In 2015, when the contract was originally signed, it was a 10-year contract, worth £325m if Co-operative Bank decided to extend.
At the time, Capita acquired the bank’s existing mortgage processing operations, including Western Mortgage Services Limited – previously a subsidiary of Britannia, which merged with the Co-op in 2009. A total of 660 workers transferred from the finance firm to Capita.
The renewed contract, which sees Capita continue to run mortgage services lifecycles from initial mortgage enquiry to managing mortgages, is worth up to £141m over six years.
Capita is also supporting the digital transformation of Co-operative’s customer services. This will include redesigning and simplifying processes and systems to improve customer experience, increase productivity and reduce costs.
Due to increased competition from challenger banks, organisations in the financial services sector such as Co-operative Bank can’t afford to put off investments in IT services. These investments could help them to transform customer experiences through digital or reduce costs and improve efficiency in the operations. Challenger banks, such as Tandem, are entering the market with flexible and customised mortgages that they can deliver at a fraction of the cost.
The contract is a ray of light in the UK private sector outsourcing market, which is in the doldrums as businesses are cautious about signing outsourcing deals in the currently uncertain economic environment.
According to research by NelsonHall for Arvato, the UK private sector agreed outsourcing deals worth £307m in the three months ending September 30. This was down from £449m in the previous three months.
Debra Maxwell, CEO of Arvato, said: “We expect to see companies shake off this approach as political pressures begin to lift and they can plan ahead with more certainty.”
The research showed that the overall value of UK outsourcing contracts in the financial quarter, including public and private sector deals, was up 72% compared to the previous quarter. A total of £1.61bn was spent on IT outsourcing and business process outsourcing, with some £1.26bn spent by public sector organisations.

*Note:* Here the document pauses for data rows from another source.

Si 4.007 2.212 10.473
Ge 5.412 4.134 10.464
Si 5.425 7.997 10.482
Si 4.031 9.874 10.476
Ge 5.401 11.826 10.454
Si 8.129 2.2 12.323
Si 2.675 2.196 12.402
Si 1.315 4.109 12.358
Si 6.778 4.101 12.418
Ge 2.673 6.072 12.357
Ge 8.131 6.06 12.393
Si 1.304 8.027 12.417
Si 6.741 8 12.437
Si 2.703 9.908 12.424
Ge 8.158 9.907 12.39
Si 1.341 11.813 12.362
Si 6.772 11.842 12.408
Si 4.052 2.177 14.311
Ge 9.516 2.223 14.254
Si 5.422 4.078 14.337
Si 0.004 4.157 14.303
Ge 4.096 6.071 14.333
Si 9.525 6.068 14.317
Ge 0.012 11.788 14.349
Si 5.415 11.832 14.33
Si -0.033 7.985 14.362
Si 5.422 8.038 14.394
Si 4.029 9.925 14.393
Si 9.483 9.872 14.376
Si 1.451 4.101 16.162
Ge 8.075 6.056 16.209
Si 2.774 2.171 16.27
Ge 8.198 2.199 16.271
Si 6.734 4.095 16.276
Si 2.722 6.036 16.264
Si 8.075 9.913 16.259
Si 6.752 11.832 16.261
Si 1.348 11.852 16.337
Ge 1.303 7.975 16.368
Si 6.691 8.023 16.384
Si 2.706 9.927 16.379
Si 0.188 4.195 18.084
Si 9.514 5.939 18.068
Si 4.107 2.181 18.224
Si 9.662 2.326 18.18
Si 5.433 4.113 18.247
Si 4.025 5.997 18.202
Si 9.408 9.967 18.165
Si 5.45 11.799 18.22
Si 10.662 7.974 18.254
Si -0.041 11.812 18.262
Si 5.285 7.949 18.353
Si 3.998 9.976 18.379
H 3.182 2.168 19.397
O 8.607 2.746 19.378
O 8.598 5.501 19.376
O 1.048 4.338 19.503
O 6.433 11.732 19.543
O 6.375 4.115 19.609
O 3.084 6.017 19.553
O 8.519 10.092 19.553
O 0.851 11.584 19.628
O 6.105 7.674 19.778
O 3.121 10.268 19.758
Si 7.956 4.122 19.943
Si 1.909 5.355 20.435
Si 0.267 7.93 20.536
Si 7.427 10.853 20.463
Si 1.769 10.649 20.583
O 0.996 6.553 21.019
O 1.069 9.258 21.012
H 9.83 7.968 21.182
Si 6.108 8.182 21.308
O 6.65 9.708 21.304
O 8.274 4.099 21.501
O 8.106 11.88 21.508
O 2.531 4.549 21.676
O 1.972 11.468 21.949
O 4.624 8.218 21.975
O 6.977 7.187 22.269
O 3.104 2.122 22.541
O 4.98 3.985 22.577
Si 3.381 3.703 22.728
Si 8.744 4.583 22.948
Si 7.725 0.828 23
O 6.626 2.003 22.993
O 9.191 6.146 22.999
Si 2.113 0.996 23.142
O 9.999 3.717 23.45
Si 8.097 7.255 23.456
Si 6.106 3.401 23.601
Si 4.452 8.336 23.584
O 8.428 8.847 23.599
O 0.74 1.691 23.652
O 9.06 1.274 23.765
O 7.396 4.353 23.838
O 7.044 11.159 23.783
O 3.213 9.279 23.97
Si 10.236 2.288 24.181
O 4.136 6.857 24.186
O 5.832 8.921 24.217
O 2.958 4.042 24.265
Si 7.252 9.691 24.371
O 2.756 11.805 24.435
H 0.388 9.291 24.831
O 0.825 10.145 24.821
O 5.36 3.242 25.04
O 7.801 6.847 25.019
Si 2.429 10.303 24.953
Si 3.92 3.787 25.554
Si 3.608 6.675 25.711
O 10.127 2.539 25.787
O 1.993 6.867 25.768
O 7.66 9.856 25.924
O 10.269 7.123 26.059
O 9.028 4.875 26.323
O 4.042 5.228 26.292
Si 8.782 6.473 26.258
O 3.279 2.69 26.532
O 2.923 10.078 26.482
H 6.82 12.195 26.546
O 4.325 7.834 26.565
Si 0.798 7.026 26.843
Si 9.455 3.445 26.949
Si 6.865 10.801 26.987
O 5.38 10.226 27.139
Si 4.1 9.281 27.252
O 8.139 2.79 27.641
O 8.124 7.056 27.616
O 1.024 8.38 27.675
O 1.379 1.336 27.788
O 0.859 5.831 27.909
Si 2.648 2.314 27.957
O 10.475 3.627 28.195
O 7.576 10.676 28.426
O 9.922 11.936 28.54
O 2.168 3.677 28.7
Si 0.783 4.509 28.814
O 3.877 8.926 28.821
O 3.725 1.527 28.88
O 7.382 4.969 28.907
O 9.809 9.351 28.936
Si 0.594 12.083 28.946
Si 7.458 3.37 28.995
Si 7.419 6.568 28.983
Si 0.528 9.134 28.999
O 5.933 2.86 29.083
O 5.905 7.153 29.094
O 1.231 10.595 29.065
Si 8.998 10.74 29.144
Si 4.769 8.04 29.846
Si 4.798 2.108 29.939
O 8.309 2.945 30.32
O 8.31 6.996 30.284
O 0.946 8.298 30.332
O 0.703 1.281 30.384
O 0.529 4.89 30.368
O 3.749 7.09 30.686
O 8.769 11.026 30.704
O 5.507 0.953 30.819
O 5.54 9.046 30.846
O 4.003 3.12 30.923
H 3.627 10.759 30.867
H 5.596 5.059 30.98

A periodic cell (Ge24H7O73Si128, charge +1), relaxed in r2SCAN:
232
Lattice="10.8886 0 0 0 11.5491 0 -0.1192 0.8476 31.2664" pbc="T T T"
Si 1.515 4.085 0.525
Si 1.492 0.331 0.595
Si 7.972 2.083 0.625
Si 8.155 5.778 0.629
Si 1.465 7.903 0.623
Si 2.852 6.033 0.667
Si 2.714 9.891 0.69
Si 6.619 0.189 0.849
Si 2.911 2.201 0.756
Si 6.671 4.009 0.818
Si 8.139 9.969 0.784
Si 6.527 8.307 0.875
H 7.112 6.847 1.148
Si 0.024 0.297 2.501
Si 9.505 2.186 2.463
Si 0.066 4.08 2.462
Si 9.582 5.998 2.502
Ge 0.047 7.959 2.558
Si 9.557 9.918 2.629
Si 4.01 6.047 2.698
Si 3.909 9.969 2.718
Si 5.338 0.26 2.783
Si 4.036 2.195 2.782
Ge 5.408 4.133 2.807
Ge 5.283 8.056 2.84
Si 8.163 2.188 4.467
Si 1.299 4.147 4.508
Si 8.192 6.04 4.479
Si 1.22 0.286 4.559
Si 6.779 0.292 4.616
Si 2.672 6.042 4.608
Si 1.301 7.94 4.617
Si 6.82 7.956 4.646
Ge 8.181 9.91 4.597
Ge 2.626 2.193 4.66
Si 6.858 4.123 4.656
Ge 2.609 9.921 4.674
Si 10.837 0.256 6.522
Ge 9.454 2.177 6.491
Ge 10.861 4.153 6.497
Si 4.083 6.042 6.508
Si 9.488 6.092 6.461
Si 5.46 0.255 6.566
Ge 4.082 2.204 6.603
Si 5.47 4.144 6.557
Si 5.435 7.97 6.561
Si 10.857 7.979 6.55
Si 4.081 9.899 6.571
Si 9.509 9.892 6.579
Ge 8.119 6.062 8.425
Ge 1.341 0.268 8.476
Si 6.789 0.265 8.496
Si 2.697 2.222 8.536
Si 8.116 2.193 8.478
Si 1.33 4.11 8.482
Si 6.769 4.105 8.499
Ge 2.715 6.051 8.476
Si 1.334 7.996 8.478
Si 6.747 8.007 8.52
Si 2.734 9.874 8.507
Si 8.144 9.898 8.499
Si 9.487 2.189 10.398
Si -0.015 4.088 10.413
Si 4.072 6.087 10.435
Ge 9.541 6.063 10.401
Si 0.015 8.019 10.435
Si 9.512 9.9 10.416
Si -0.038 11.82 10.443
Ge 5.401 11.816 10.449
Si 4.008 2.204 10.47
Ge 5.41 4.127 10.464
Si 5.425 7.988 10.476
Si 4.032 9.865 10.475
Si 8.132 2.194 12.328
Si 2.676 2.189 12.4
Si 1.317 4.103 12.356
Si 6.78 4.095 12.417
Ge 2.674 6.066 12.359
Ge 8.131 6.055 12.387
Si 1.306 8.021 12.412
Si 6.742 7.994 12.434
Si 2.704 9.902 12.423
Ge 8.16 9.9 12.388
Si 1.341 11.807 12.365
Si 6.774 11.836 12.405
Si 4.055 2.174 14.309
Ge 9.517 2.219 14.262
Si 5.424 4.074 14.337
Si 0.006 4.154 14.301
Ge 4.099 6.068 14.337
Si 9.528 6.065 14.311
Si 5.417 11.828 14.327
Si -0.031 7.983 14.359
Si 5.425 8.036 14.395
Si 4.03 9.922 14.393
Si 9.484 9.868 14.377
Ge 0.013 11.784 14.355
Si 1.455 4.101 16.159
Ge 8.078 6.056 16.202
Si 2.776 2.17 16.268
Ge 8.198 2.196 16.281
Si 6.738 4.094 16.275
Si 2.727 6.037 16.27
Si 8.078 9.912 16.263
Si 6.754 11.83 16.26
Si 1.351 11.851 16.343
Ge 1.306 7.975 16.368
Si 6.693 8.021 16.389
Si 2.71 9.925 16.381
Si 0.187 4.199 18.078
Si 9.518 5.946 18.06
Si 4.109 2.182 18.222
Si 9.665 2.33 18.192
Si 5.437 4.112 18.247
Si 4.032 5.995 18.211
Si 9.411 9.972 18.174
Si 5.45 11.8 18.219
Si 10.667 7.979 18.258
Si -0.036 11.815 18.273
Si 5.292 7.947 18.369
Si 4.003 9.974 18.385
H 3.181 2.169 19.394
O 8.626 2.76 19.402
O 8.593 5.514 19.361
O 1.045 4.344 19.495
O 6.437 11.74 19.539
O 6.381 4.112 19.608
O 3.094 6.007 19.564
O 8.521 10.101 19.562
O 0.855 11.586 19.639
O 6.11 7.681 19.799
O 3.124 10.267 19.762
Si 7.961 4.138 19.946
Si 1.91 5.348 20.436
Si 0.277 7.931 20.541
Si 7.428 10.866 20.466
Si 1.776 10.65 20.591
O 1.005 6.552 21.024
O 1.075 9.26 21.024
H 9.839 7.966 21.187
Si 6.111 8.201 21.325
O 6.651 9.726 21.315
O 8.271 4.152 21.507
O 8.1 11.898 21.513
O 2.516 4.521 21.672
O 4.624 8.233 21.987
O 1.988 11.47 21.958
O 6.98 7.226 22.309
O 3.134 2.114 22.594
O 4.975 4.01 22.581
Si 3.38 3.706 22.736
Si 7.72 0.853 23
O 6.631 2.038 22.996
Si 8.742 4.622 22.956
O 9.193 6.185 23.037
Si 2.114 0.994 23.157
O 9.993 3.744 23.452
Si 8.096 7.292 23.498
O 0.738 1.71 23.629
Si 6.107 3.434 23.602
Si 4.44 8.354 23.591
O 8.411 8.886 23.674
O 9.057 1.295 23.766
O 7.393 4.39 23.847
O 7.031 11.196 23.795
O 3.184 9.278 23.97
Si 10.238 2.308 24.163
O 4.132 6.875 24.203
O 5.804 8.96 24.241
O 2.953 4.075 24.267
Si 7.218 9.737 24.41
O 2.702 11.79 24.473
H 0.384 9.231 24.663
O 0.781 10.083 24.85
O 5.36 3.278 25.045
Si 2.382 10.277 24.962
O 7.819 6.871 25.065
Si 3.916 3.816 25.551
Si 3.624 6.706 25.734
O 10.15 2.548 25.776
O 2.019 6.962 25.841
O 7.563 9.938 25.981
O 10.297 7.169 26.123
O 9.079 4.896 26.337
O 4.027 5.248 26.311
Si 8.82 6.49 26.28
H 6.626 0.725 26.492
O 3.275 2.709 26.523
O 2.865 10.032 26.499
O 4.383 7.855 26.573
Si 9.482 3.449 26.936
Si 0.819 7.046 26.914
Si 6.746 10.909 27.001
Si 4.06 9.274 27.276
O 5.298 10.278 27.254
O 8.143 2.81 27.611
O 8.158 7.04 27.656
O 1.395 1.322 27.787
Si 2.666 2.301 27.943
O 0.889 5.774 27.889
O 1.029 8.316 27.882
O 10.486 3.591 28.205
O 7.481 10.915 28.447
O 9.879 12.048 28.524
O 2.185 3.639 28.734
O 9.69 9.442 28.683
O 3.759 1.504 28.841
Si 0.799 4.472 28.814
O 3.824 8.851 28.836
Si 0.549 12.142 28.945
Si 7.496 3.341 28.992
O 7.473 4.95 29.008
Si 7.427 6.549 28.992
Si 0.365 9.197 29.037
O 5.962 2.862 29.09
O 5.905 7.098 29.057
O 1.118 10.631 29.13
Si 8.947 10.831 29.057
Si 4.753 7.955 29.808
Si 4.826 2.07 29.908
O 8.346 2.848 30.301
O 8.257 7.06 30.331
O 0.651 1.351 30.379
O 0.536 4.874 30.367
O 0.467 8.524 30.507
O 3.812 6.967 30.672
O 8.893 10.909 30.675
O 5.537 0.892 30.765
O 5.557 8.982 30.786
O 4.039 3.05 30.93
H 5.629 5.034 30.942
H 3.586 10.744 30.855

A periodic cell (Ge24H7O73Si128, charge +1), relaxed in r2SCAN:
232
Lattice="10.8886 0 0 0 11.5491 0 -0.1192 0.8476 31.2664" pbc="T T T"
Si 1.739 7.896 0.324
Si 1.489 4.085 0.527
Si 1.486 0.341 0.598
Si 7.95 2.161 0.623
Si 2.951 5.944 0.618
Si 7.957 6.087 0.608
Si 2.798 9.955 0.65
Si 6.626 0.232 0.835
Si 2.902 2.212 0.773
Si 6.696 4.129 0.822
Si 6.692 8.034 0.812
Si 8.051 9.94 0.76
H 0.823 7.832 1.608
Si 0.017 0.319 2.503
Si 9.495 2.209 2.451
Si 0.028 4.125 2.46
Si 9.429 5.971 2.481
Si 9.462 10.007 2.621
Si 4.033 6.052 2.7
Si 3.992 9.901 2.685
Si 5.347 0.251 2.773
Si 4.043 2.186 2.788
Ge 5.41 4.123 2.798
Ge 5.402 7.996 2.78
Ge 10.641 7.967 2.916
Si 1.231 0.28 4.549
Si 8.161 2.195 4.468
Si 1.276 4.157 4.5
Si 8.167 6.033 4.534
Si 6.761 0.307 4.625
Ge 2.615 2.203 4.65
Si 2.667 6.034 4.597
Ge 2.645 9.921 4.631
Ge 8.15 9.916 4.638
Si 6.834 4.114 4.67
Si 1.325 7.949 4.714
Si 6.805 7.947 4.676
Si 10.847 0.252 6.519
Ge 9.456 2.172 6.488
Ge 10.862 4.149 6.506
Si 4.072 6.044 6.51
Si 9.486 6.083 6.49
Si 5.445 0.265 6.574
Ge 4.059 2.21 6.607
Si 5.456 4.141 6.571
Si 5.421 7.974 6.579
Si 10.843 7.98 6.616
Si 4.074 9.904 6.569
Si 9.505 9.9 6.598
Ge 8.112 6.061 8.445
Ge 1.335 0.27 8.485
Si 6.78 0.27 8.502
Si 2.689 2.222 8.548
Si 8.116 2.192 8.478
Si 1.325 4.109 8.492
Si 6.763 4.102 8.507
Ge 2.71 6.05 8.483
Si 1.336 7.998 8.52
Si 6.741 8.008 8.532
Si 2.73 9.88 8.51
Si 8.135 9.902 8.512
Si 9.481 2.19 10.402
Si -0.021 4.088 10.421
Si 4.072 6.086 10.439
Ge 9.535 6.063 10.418
Si 9.505 9.902 10.427
Si 4.005 2.204 10.48
Ge 5.41 4.125 10.474
Si 0.006 8.021 10.462
Si 5.422 7.989 10.486
Si 4.03 9.866 10.478
Ge 5.399 11.818 10.458
Si 10.845 11.822 10.451
Si 8.129 2.194 12.333
Si 2.672 2.189 12.409
Si 1.314 4.104 12.361
Si 6.778 4.095 12.427
Ge 2.672 6.065 12.363
Ge 8.127 6.055 12.401
Si 1.305 8.021 12.428
Si 6.738 7.995 12.443
Si 2.702 9.903 12.427
Ge 8.155 9.901 12.398
Si 1.338 11.808 12.371
Si 6.771 11.837 12.413
Si 4.052 2.174 14.317
Ge 9.516 2.219 14.264
Si 5.421 4.074 14.347
Si 0.004 4.153 14.307
Ge 4.098 6.067 14.339
Si 9.527 6.065 14.32
Si 5.414 11.828 14.333
Si -0.031 7.982 14.372
Si 5.42 8.036 14.401
Si 4.028 9.923 14.397
Si 9.484 9.868 14.382
Ge 0.012 11.784 14.361
Si 1.454 4.1 16.163
Ge 8.074 6.057 16.207
Si 2.774 2.169 16.276
Ge 8.197 2.196 16.282
Si 6.736 4.094 16.285
Si 2.726 6.035 16.271
Si 8.077 9.912 16.265
Si 6.752 11.83 16.264
Ge 1.309 7.974 16.376
Si 6.691 8.022 16.392
Si 2.708 9.927 16.385
Si 1.349 11.851 16.35
Si 0.185 4.196 18.08
Si 9.517 5.945 18.061
Si 4.109 2.183 18.231
Si 9.663 2.327 18.191
Si 4.031 5.997 18.212
Si 9.412 9.965 18.172
Si 5.452 11.802 18.224
Si 5.437 4.114 18.26
Si 10.67 7.975 18.262
Si -0.04 11.812 18.279
Si 5.288 7.95 18.368
Si 4.002 9.977 18.389
H 3.181 2.167 19.402
O 8.616 2.758 19.392
O 8.589 5.515 19.36
O 1.044 4.342 19.496
O 6.446 11.743 19.538
O 6.38 4.116 19.621
O 3.083 6.018 19.558
O 8.515 10.081 19.554
O 0.85 11.582 19.647
O 6.103 7.684 19.798
O 3.121 10.268 19.764
Si 7.963 4.138 19.947
Si 1.908 5.349 20.434
Si 0.275 7.927 20.547
Si 7.433 10.86 20.461
Si 1.774 10.647 20.597
O 1 6.547 21.029
O 1.076 9.255 21.029
H 9.837 7.967 21.191
Si 6.104 8.207 21.323
O 6.647 9.731 21.313
O 8.303 4.144 21.501
O 8.125 11.882 21.502
O 2.527 4.519 21.661
O 4.62 8.247 21.988
O 1.986 11.464 21.965
O 6.973 7.23 22.303
O 3.143 2.109 22.577
O 4.99 4 22.558
Si 3.395 3.7 22.719
Si 7.742 0.848 22.985
O 6.651 2.03 22.957
Si 8.758 4.62 22.953
O 9.19 6.189 23.03
Si 2.13 0.993 23.159
O 10.013 3.751 23.458
Si 8.088 7.291 23.492
O 0.76 1.714 23.643
Si 6.123 3.419 23.575
Si 4.442 8.357 23.594
O 9.079 1.298 23.743
O 8.406 8.883 23.681
O 7.403 4.378 23.83
O 7.053 11.201 23.794
O 3.174 9.263 23.982
Si 10.253 2.31 24.163
O 4.157 6.869 24.191
O 5.797 8.98 24.245
O 2.975 4.07 24.251
Si 7.22 9.743 24.418
O 2.737 11.792 24.468
H 0.396 9.279 24.637
O 0.803 10.109 24.892
O 5.378 3.244 25.015
O 7.792 6.857 25.049
Si 2.409 10.287 24.976
Si 3.944 3.798 25.529
Si 3.639 6.675 25.715
O 10.148 2.534 25.777
O 2.027 6.883 25.801
O 10.302 7.118 26.021
O 7.557 9.947 25.99
Si 8.819 6.469 26.241
O 9.051 4.872 26.301
O 4.072 5.227 26.29
O 3.295 2.697 26.501
O 2.918 10.054 26.507
H 6.532 12.241 26.504
O 4.362 7.832 26.571
Si 0.808 7.042 26.84
Si 9.469 3.442 26.927
Si 6.731 10.891 27.029
Si 4.059 9.236 27.305
O 5.33 10.192 27.353
O 8.143 2.794 27.615
O 8.227 7.049 27.628
O 1.002 8.392 27.7
O 1.377 1.379 27.766
Si 2.661 2.341 27.922
O 0.845 5.858 27.926
O 10.483 3.628 28.183
O 7.495 10.954 28.456
O 9.879 12.079 28.543
O 2.185 3.704 28.671
O 9.697 9.475 28.677
O 3.731 1.542 28.846
Si 0.789 4.515 28.795
O 7.445 4.966 28.928
O 3.786 8.777 28.855
Si 0.388 9.236 28.904
Si 0.557 12.175 28.922
Si 7.477 3.365 28.975
Si 7.495 6.564 28.97
O 5.99 7.171 29.035
O 1.141 10.663 29.047
O 5.939 2.893 29.072
Si 8.952 10.86 29.08
Si 4.792 7.928 29.812
Si 4.804 2.117 29.903
O 8.32 2.9 30.299
O 8.358 7.004 30.29
O 0.614 8.497 30.34
O 0.678 1.352 30.37
O 0.538 4.866 30.362
O 3.9 6.829 30.619
O 8.895 10.912 30.697
O 5.517 0.951 30.77
H 3.642 10.874 30.797
O 3.999 3.093 30.917
O 5.466 8.971 30.853
H 5.615 5.008 30.965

“The public sector has long been the flagship market for UK outsourcing and it’s encouraging to see it continue to rebound after a slow start to the year,” said Maxwell. “Procurement teams across central departments are taking off the shackles and partnering with specialist providers to deliver a growing range of services.”
The lull in private sector spending is across Europe, according to the recent ISG outsourcing index, which monitors deals worth ₤3.9m or more. It found that the combined managed and cloud services spending in Europe was down 7% to ₤3.2bn in the third quarter of this year, compared with the same period last year.
Steve Hall, partner and president of EMEA at ISG, said: “Political and trade issues are contributing to a mixed stance on technology spending, with enterprises largely split on investing for growth or leveraging technology for cost reduction through 2020.”